- Publish Date
- Wednesday, 21 October 2015, 7:55AM
A new survey has found that kiwis aren't shy of putting in some hard yards during the week - except for one particular day.
While we work long hours overall through the week, we're not keen on staying late on Friday, as the pub or a weekend away beckons.
A new survey from Regus, a company that operates business centres around the world, found Thursday was the most common day for New Zealanders to put in extra hours at the office.
Twenty-two per cent of people said it was the day they would most likely to stay late or work outside of normal hours.
Friday was the least common, with seven per cent of survey respondents saying that was when they were most likely to do extra hours.
Regus Australia and New Zealand chief executive John Henderson said social or cultural factors could be behind our aversion to Friday overtime, something shared by Australia.
"The results suggest Kiwis put in extra work on Thursday to make sure they can get away on time on Friday, maybe to hit the town or head away for the weekend.
"Once they get to the weekend, New Zealanders are not averse to doing a bit of work either at home or by popping into the office. One in three Kiwi workers said they were most likely to work overtime either on Saturday or Sunday, compared to one in six globally."
Mr Henderson said our overtime habits were different to workers overseas.
"Globally, Monday was the most common day for working overtime or outside of normal hours. However, it was only fourth in New Zealand with 13 per cent of Kiwis putting in extra hours on that day," he said.

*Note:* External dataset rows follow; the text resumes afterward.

Relaxed surfaces of Bi2InO5 (Pnma)

Miller indices refer to the conventional cell with roughly a = 8.0 Å, b = 3.8 Å, c = 16.3 Å. A slab's termination, or an adsorbate's site, needn't be the most stable one. Unless it was free, the lattice is the bulk crystal's, which may come from another functional.

A (203) slab with Bi2InO3 beyond the crystal's formula (32 Bi, 16 In and 78 O atoms), relaxed in r2SCAN:
126
Lattice="3.7337 0 0 0 40.0233 0 0 0 26.3211" pbc="T T F"
O 0.933 3.395 7.123
O 2.8 0.798 7.53
O 0.933 37.127 7.548
O 2.8 7.528 7.694
O 0.933 17.136 7.867
O 2.8 26.669 7.856
Bi 2.8 2.781 8.046
O 2.8 14.324 8.019
O 0.933 23.938 8.021
O 0.933 30.562 8.106
Bi 0.933 12.957 8.219
Bi 2.8 22.615 8.306
Bi 0.933 6.558 8.399
In 2.8 16.359 8.446
O 0.933 21.095 8.4
Bi 2.8 29.011 8.358
Bi 0.933 32.586 8.433
Bi 2.8 36.405 8.411
In 0.933 25.976 8.467
Bi 0.933 39.64 8.463
O 2.8 11.44 8.648
In 2.8 9.422 8.772
In 0.933 19.109 8.812
O 2.8 4.505 9.21
O 0.933 8.652 9.174
O 2.8 38.359 9.193
O 0.933 28.086 9.279
O 0.933 1.836 9.385
O 2.8 18.42 9.406
O 2.8 32.233 9.538
O 0.933 34.542 9.651
O 0.933 13.203 10.321
O 2.8 22.972 10.387
O 2.8 15.879 10.55
O 0.933 25.645 10.585
O 2.8 29.495 10.624
O 0.933 6.491 10.755
O 0.933 39.38 10.823
O 2.8 9.3 11.034
O 0.933 19.369 11.057
O 2.8 36.358 11.155
Bi 2.8 4.995 11.345
Bi 0.933 28.54 11.442
In 2.8 38.596 11.389
In 0.933 1.588 11.5
In 0.933 8.512 11.541
Bi 0.933 15.005 11.54
Bi 2.8 11.642 11.644
Bi 2.8 24.845 11.585
In 2.8 31.61 11.634
Bi 0.933 35.033 11.61
Bi 2.8 18.393 11.745
O 0.933 3.709 11.802
Bi 0.933 21.575 11.902
O 2.8 0.868 12.126
O 2.8 33.712 12.068
O 0.933 30.846 12.16
O 0.933 10.704 12.372
O 2.8 20.567 12.521
O 2.8 14.093 12.651
O 2.8 26.837 12.731
O 0.933 23.998 12.833
O 0.933 16.605 12.939
O 2.8 5.739 13.382
O 2.8 38.369 13.488
O 0.933 35.53 13.59
O 0.933 8.251 13.67
O 0.933 1.777 13.8
O 2.8 11.64 13.949
O 0.933 21.476 14.195
O 2.8 31.521 14.161
O 0.933 28.655 14.253
Bi 2.8 0.768 14.419
O 2.8 18.635 14.519
Bi 0.933 3.951 14.576
Bi 0.933 10.702 14.677
Bi 2.8 27.335 14.711
In 0.933 30.757 14.688
Bi 0.933 37.523 14.737
Bi 2.8 7.339 14.781
In 2.8 13.831 14.781
In 2.8 20.756 14.822
In 0.933 23.771 14.932
Bi 2.8 33.827 14.88
Bi 0.933 17.349 14.976
O 0.933 26.009 15.166
O 2.8 2.975 15.264
O 0.933 13.044 15.287
O 2.8 22.987 15.498
O 2.8 15.853 15.566
O 0.933 32.872 15.697
O 2.8 36.722 15.737
O 0.933 6.465 15.771
O 0.933 39.395 15.934
O 2.8 9.141 16
O 2.8 27.825 16.67
O 0.933 30.134 16.783
O 0.933 3.924 16.915
O 2.8 20.508 16.936
O 2.8 34.281 17.042
O 2.8 13.692 17.147
O 0.933 17.839 17.112
O 0.933 24.008 17.128
In 2.8 3.235 17.509
In 0.933 12.922 17.55
O 0.933 10.904 17.673
O 2.8 1.249 17.921
In 0.933 5.985 17.875
Bi 2.8 15.786 17.922
Bi 2.8 22.727 17.858
Bi 0.933 25.962 17.91
Bi 2.8 29.781 17.888
In 2.8 36.391 17.854
Bi 0.933 33.356 17.963
Bi 0.933 39.752 18.015
Bi 2.8 9.387 18.102
O 2.8 31.806 18.215
O 0.933 8.02 18.302
Bi 0.933 19.563 18.275
O 2.8 38.429 18.3
O 2.8 5.208 18.454
O 0.933 35.698 18.465
O 0.933 14.816 18.627
O 0.933 21.546 18.791
O 2.8 25.24 18.773
O 2.8 18.949 19.198

A (203) slab (32 Bi, 16 In and 80 O atoms), relaxed in r2SCAN:
128
Lattice="3.7337 0 0 0 40.0233 0 0 0 26.3211" pbc="T T F"
O 0.933 3.336 7.196
O 2.8 33.488 7.479
O 0.933 37.166 7.529
O 2.8 0.73 7.584
O 2.8 7.501 7.722
O 2.8 26.784 7.811
O 0.933 17.162 7.873
O 2.8 14.335 8.033
O 0.933 24.027 8.009
O 0.933 30.764 8
Bi 2.8 2.694 8.127
Bi 0.933 12.963 8.235
Bi 2.8 22.698 8.286
Bi 2.8 36.279 8.3
Bi 0.933 6.517 8.414
In 2.8 16.383 8.445
O 0.933 21.153 8.429
In 0.933 26.093 8.395
Bi 2.8 29.175 8.351
Bi 0.933 32.744 8.484
Bi 0.933 39.462 8.48
O 2.8 11.424 8.668
In 2.8 9.399 8.789
In 0.933 19.154 8.806
O 2.8 4.484 9.228
O 0.933 8.624 9.2
O 0.933 28.203 9.194
O 2.8 38.275 9.209
O 0.933 1.814 9.445
O 2.8 18.456 9.396
O 0.933 34.62 9.545
O 2.8 32.203 9.739
O 0.933 13.219 10.337
O 2.8 23.043 10.376
O 2.8 15.896 10.547
O 0.933 25.687 10.533
O 2.8 29.482 10.614
O 0.933 6.446 10.768
O 0.933 39.298 10.874
O 2.8 9.281 11.056
O 0.933 19.401 11.054
O 2.8 36.325 11.21
Bi 2.8 4.941 11.358
Bi 0.933 28.533 11.415
In 2.8 38.514 11.416
In 0.933 1.515 11.532
In 0.933 8.479 11.547
Bi 0.933 15.019 11.54
Bi 2.8 24.924 11.55
Bi 2.8 11.624 11.645
Bi 0.933 35.038 11.634
Bi 2.8 18.431 11.741
In 2.8 31.605 11.728
O 0.933 3.659 11.847
Bi 0.933 21.617 11.861
O 2.8 33.762 12.131
O 2.8 0.792 12.178
O 0.933 30.763 12.236
O 0.933 10.694 12.376
O 2.8 20.612 12.485
O 2.8 14.109 12.644
O 2.8 26.811 12.632
O 0.933 24.091 12.757
O 0.933 16.605 12.939
O 2.8 5.739 13.382
O 2.8 38.276 13.564
O 0.933 8.235 13.677
O 0.933 35.557 13.689
O 0.933 1.732 13.836
O 2.8 11.65 13.946
O 0.933 21.552 14.143
O 2.8 31.605 14.085
O 0.933 28.605 14.19
Bi 2.8 0.727 14.46
O 2.8 18.685 14.474
Bi 0.933 3.913 14.58
In 0.933 30.762 14.593
Bi 0.933 10.72 14.676
Bi 2.8 27.33 14.687
Bi 2.8 7.325 14.781
In 2.8 13.865 14.774
In 2.8 20.829 14.789
Bi 0.933 37.444 14.772
In 0.933 23.853 14.905
Bi 2.8 33.834 14.906
Bi 0.933 17.403 14.963
O 0.933 26.043 15.111
O 2.8 2.943 15.267
O 0.933 13.063 15.265
O 2.8 23.07 15.447
O 2.8 15.898 15.553
O 0.933 32.885 15.708
O 0.933 6.448 15.774
O 2.8 36.681 15.789
O 0.933 39.324 15.945
O 2.8 9.125 15.984
O 0.933 30.164 16.582
O 2.8 27.748 16.776
O 0.933 3.888 16.926
O 2.8 20.53 16.876
O 2.8 13.72 17.122
O 0.933 17.86 17.093
O 0.933 24.093 17.112
O 2.8 34.164 17.127
In 2.8 3.19 17.515
In 0.933 12.945 17.532
O 0.933 10.92 17.653
Bi 2.8 22.905 17.841
Bi 2.8 29.623 17.837
O 2.8 1.191 17.893
In 0.933 5.961 17.876
Bi 2.8 15.827 17.907
In 2.8 36.275 17.926
Bi 0.933 26.088 18.022
Bi 0.933 33.193 17.97
Bi 0.933 39.669 18.036
Bi 2.8 9.381 18.086
Bi 0.933 19.65 18.194
O 0.933 8.009 18.288
O 2.8 31.603 18.321
O 2.8 38.34 18.312
O 2.8 5.182 18.449
O 0.933 35.583 18.51
O 0.933 14.843 18.6
O 0.933 21.614 18.737
O 2.8 25.201 18.792
O 0.933 28.879 18.842
O 2.8 19.007 19.125

A (203) slab (32 Bi, 16 In and 80 O atoms), relaxed in r2SCAN:
128
Lattice="3.7337 0 0 0 40.0233 0 0 0 28.0978" pbc="T T F"
O 0.933 25.362 8.224
O 2.8 16.097 8.411
O 0.933 3.02 8.525
O 0.933 13.291 8.534
O 2.8 9.392 8.562
O 0.933 39.225 8.604
O 0.933 6.64 8.707
O 2.8 29.726 8.69
O 2.8 36.457 8.804
Bi 2.8 5.322 8.919
O 0.933 19.475 8.851
In 0.933 8.677 9.145
Bi 0.933 35.127 9.087
Bi 2.8 11.695 9.181
In 2.8 38.487 9.203
Bi 0.933 15.147 9.286
Bi 2.8 25.055 9.304
Bi 0.933 28.76 9.448
In 0.933 1.19 9.472
Bi 2.8 18.387 9.544
Bi 0.933 21.543 9.621
O 2.8 33.639 9.615
O 0.933 3.93 9.689
In 2.8 31.623 9.692
O 0.933 10.746 9.996
O 2.8 0.562 10.096
O 2.8 26.88 10.237
O 0.933 30.884 10.159
O 2.8 20.743 10.265
O 2.8 14.467 10.489
O 0.933 16.894 10.466
O 0.933 24.088 10.575
O 2.8 5.588 11.041
O 0.933 35.479 11.17
O 0.933 8.207 11.259
O 2.8 38.075 11.313
O 2.8 11.871 11.479
O 0.933 1.767 11.643
O 0.933 28.775 11.801
O 0.933 21.484 11.896
O 2.8 31.613 11.974
O 2.8 18.675 12.093
Bi 2.8 7.378 12.246
Bi 0.933 10.922 12.255
Bi 0.933 3.948 12.369
Bi 0.933 37.327 12.35
Bi 2.8 0.76 12.452
Bi 2.8 27.269 12.461
In 0.933 30.814 12.48
Bi 2.8 33.899 12.497
In 2.8 13.931 12.551
Bi 0.933 17.315 12.647
In 2.8 20.823 12.572
In 0.933 23.807 12.687
O 2.8 16.015 13.035
O 0.933 25.932 12.977
O 2.8 3.009 13.104
O 0.933 13.137 13.077
O 2.8 23.022 13.282
O 0.933 33.001 13.277
O 0.933 6.558 13.422
O 2.8 9.197 13.37
O 0.933 39.145 13.43
O 2.8 36.544 13.501
O 0.933 30.487 14.597
O 0.933 17.812 14.728
O 2.8 20.45 14.676
O 2.8 27.887 14.668
O 0.933 3.986 14.815
O 2.8 34.031 14.821
O 2.8 13.872 15.021
O 0.933 23.999 14.994
O 2.8 1.077 15.121
O 0.933 10.994 15.062
In 2.8 3.201 15.411
In 0.933 6.185 15.526
Bi 2.8 9.694 15.45
In 0.933 13.077 15.547
Bi 0.933 26.249 15.646
Bi 0.933 33.132 15.601
In 2.8 36.218 15.618
Bi 0.933 39.763 15.637
Bi 2.8 23.061 15.729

Only one in eight people surveyed said they worked less than one hours overtime. Almost half of respondents, 49 per cent, worked at least six extra hours and 30 per cent worked at least eight hours.
Of those really putting in the hard yards, eight per cent said they worked 12 to 15 hours extra and 8 per cent said they worked more than 15 hours.
"New Zealand workers can be relied on to work hard but they prefer to do extra hours on some days and not others," Mr Henderson said.
"Employers need to be aware of their preferences and offer flexibility if they want to keep their workers happy."